## [DESCRIPTION OF THE TASK]
List every line in this data where the string "site" occurs.

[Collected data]

---+---

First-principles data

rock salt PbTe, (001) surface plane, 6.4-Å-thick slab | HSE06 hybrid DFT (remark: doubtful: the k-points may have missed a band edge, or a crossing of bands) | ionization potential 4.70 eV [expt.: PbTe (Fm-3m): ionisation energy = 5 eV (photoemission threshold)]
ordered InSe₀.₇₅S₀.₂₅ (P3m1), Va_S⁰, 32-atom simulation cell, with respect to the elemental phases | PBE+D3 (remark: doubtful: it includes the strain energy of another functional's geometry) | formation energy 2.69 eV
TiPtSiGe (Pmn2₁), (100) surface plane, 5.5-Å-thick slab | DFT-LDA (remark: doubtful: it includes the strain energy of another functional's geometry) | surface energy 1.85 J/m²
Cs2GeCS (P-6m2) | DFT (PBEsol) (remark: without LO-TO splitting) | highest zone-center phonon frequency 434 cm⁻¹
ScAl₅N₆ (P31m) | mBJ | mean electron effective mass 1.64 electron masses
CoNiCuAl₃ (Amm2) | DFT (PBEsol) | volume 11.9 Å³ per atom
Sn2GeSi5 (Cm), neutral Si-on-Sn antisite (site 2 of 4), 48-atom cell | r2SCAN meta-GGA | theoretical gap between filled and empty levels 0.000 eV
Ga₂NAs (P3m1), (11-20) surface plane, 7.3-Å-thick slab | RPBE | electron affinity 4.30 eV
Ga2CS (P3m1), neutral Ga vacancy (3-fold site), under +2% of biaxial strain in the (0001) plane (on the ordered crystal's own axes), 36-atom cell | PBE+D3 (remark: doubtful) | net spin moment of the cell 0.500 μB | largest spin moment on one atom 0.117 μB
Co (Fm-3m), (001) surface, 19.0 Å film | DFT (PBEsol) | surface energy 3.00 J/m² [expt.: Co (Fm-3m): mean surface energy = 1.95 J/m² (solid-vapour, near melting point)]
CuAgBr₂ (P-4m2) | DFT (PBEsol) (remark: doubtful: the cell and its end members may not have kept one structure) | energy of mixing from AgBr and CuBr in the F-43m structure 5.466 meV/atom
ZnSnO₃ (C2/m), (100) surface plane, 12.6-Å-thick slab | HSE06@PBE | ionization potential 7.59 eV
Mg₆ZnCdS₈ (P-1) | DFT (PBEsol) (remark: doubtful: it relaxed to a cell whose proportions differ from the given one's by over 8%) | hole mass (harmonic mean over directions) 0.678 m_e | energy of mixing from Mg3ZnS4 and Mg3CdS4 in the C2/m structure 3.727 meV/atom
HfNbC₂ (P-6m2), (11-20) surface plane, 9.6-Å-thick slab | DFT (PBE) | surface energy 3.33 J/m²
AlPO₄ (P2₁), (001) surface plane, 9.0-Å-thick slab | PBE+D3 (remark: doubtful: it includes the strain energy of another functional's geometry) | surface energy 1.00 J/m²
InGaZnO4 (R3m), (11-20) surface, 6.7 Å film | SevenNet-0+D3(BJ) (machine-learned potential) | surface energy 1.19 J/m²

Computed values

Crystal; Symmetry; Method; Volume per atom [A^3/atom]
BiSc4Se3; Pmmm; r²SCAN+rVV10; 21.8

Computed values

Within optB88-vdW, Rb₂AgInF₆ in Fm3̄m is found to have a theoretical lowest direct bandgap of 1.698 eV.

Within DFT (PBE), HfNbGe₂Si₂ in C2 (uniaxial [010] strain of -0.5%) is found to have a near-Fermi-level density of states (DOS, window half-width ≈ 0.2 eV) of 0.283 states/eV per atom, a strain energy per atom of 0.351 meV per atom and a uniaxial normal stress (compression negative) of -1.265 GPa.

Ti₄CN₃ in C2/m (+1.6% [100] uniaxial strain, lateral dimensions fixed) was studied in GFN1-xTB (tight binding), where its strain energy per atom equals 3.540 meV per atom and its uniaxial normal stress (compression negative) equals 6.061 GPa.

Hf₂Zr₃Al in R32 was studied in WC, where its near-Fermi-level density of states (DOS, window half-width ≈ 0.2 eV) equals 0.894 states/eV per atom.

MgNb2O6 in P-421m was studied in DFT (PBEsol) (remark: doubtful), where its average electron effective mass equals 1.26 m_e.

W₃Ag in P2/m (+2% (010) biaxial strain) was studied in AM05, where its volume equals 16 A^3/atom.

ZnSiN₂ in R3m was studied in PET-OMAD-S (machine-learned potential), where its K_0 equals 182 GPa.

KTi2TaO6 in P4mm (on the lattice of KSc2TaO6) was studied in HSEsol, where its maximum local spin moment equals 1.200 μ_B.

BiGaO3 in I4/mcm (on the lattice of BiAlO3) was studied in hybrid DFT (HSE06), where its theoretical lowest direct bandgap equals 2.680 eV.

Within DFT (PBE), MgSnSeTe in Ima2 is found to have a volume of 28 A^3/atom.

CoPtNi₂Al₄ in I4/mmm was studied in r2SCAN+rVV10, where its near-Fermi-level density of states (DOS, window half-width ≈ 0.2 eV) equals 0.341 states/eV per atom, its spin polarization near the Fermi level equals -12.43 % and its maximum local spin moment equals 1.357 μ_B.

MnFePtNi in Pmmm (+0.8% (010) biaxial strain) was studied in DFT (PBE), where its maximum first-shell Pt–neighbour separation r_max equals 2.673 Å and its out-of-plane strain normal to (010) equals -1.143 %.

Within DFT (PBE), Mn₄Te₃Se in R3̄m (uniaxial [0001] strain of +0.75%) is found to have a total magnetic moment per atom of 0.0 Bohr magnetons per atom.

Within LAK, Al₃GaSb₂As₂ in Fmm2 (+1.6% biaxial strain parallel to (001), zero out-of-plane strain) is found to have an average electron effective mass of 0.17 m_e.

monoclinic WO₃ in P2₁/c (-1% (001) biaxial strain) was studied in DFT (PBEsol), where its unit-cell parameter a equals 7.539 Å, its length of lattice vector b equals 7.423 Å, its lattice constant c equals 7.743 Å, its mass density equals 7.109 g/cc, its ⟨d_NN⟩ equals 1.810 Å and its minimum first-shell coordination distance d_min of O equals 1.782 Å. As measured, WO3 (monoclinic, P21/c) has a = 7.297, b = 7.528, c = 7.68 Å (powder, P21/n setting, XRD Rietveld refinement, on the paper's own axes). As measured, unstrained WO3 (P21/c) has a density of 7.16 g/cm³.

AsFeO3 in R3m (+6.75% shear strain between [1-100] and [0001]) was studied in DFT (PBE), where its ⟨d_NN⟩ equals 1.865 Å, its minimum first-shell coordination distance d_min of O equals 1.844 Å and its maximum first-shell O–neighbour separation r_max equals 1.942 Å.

---+---

## [COMPLETED EXERCISE]
Sn2GeSi5 (Cm), neutral Si-on-Sn antisite (site 2 of 4), 48-atom cell | r2SCAN meta-GGA | theoretical gap between filled and empty levels 0.000 eV
Ga2CS (P3m1), neutral Ga vacancy (3-fold site), under +2% of biaxial strain in the (0001) plane (on the ordered crystal's own axes), 36-atom cell | PBE+D3 (remark: doubtful) | net spin moment of the cell 0.500 μB | largest spin moment on one atom 0.117 μB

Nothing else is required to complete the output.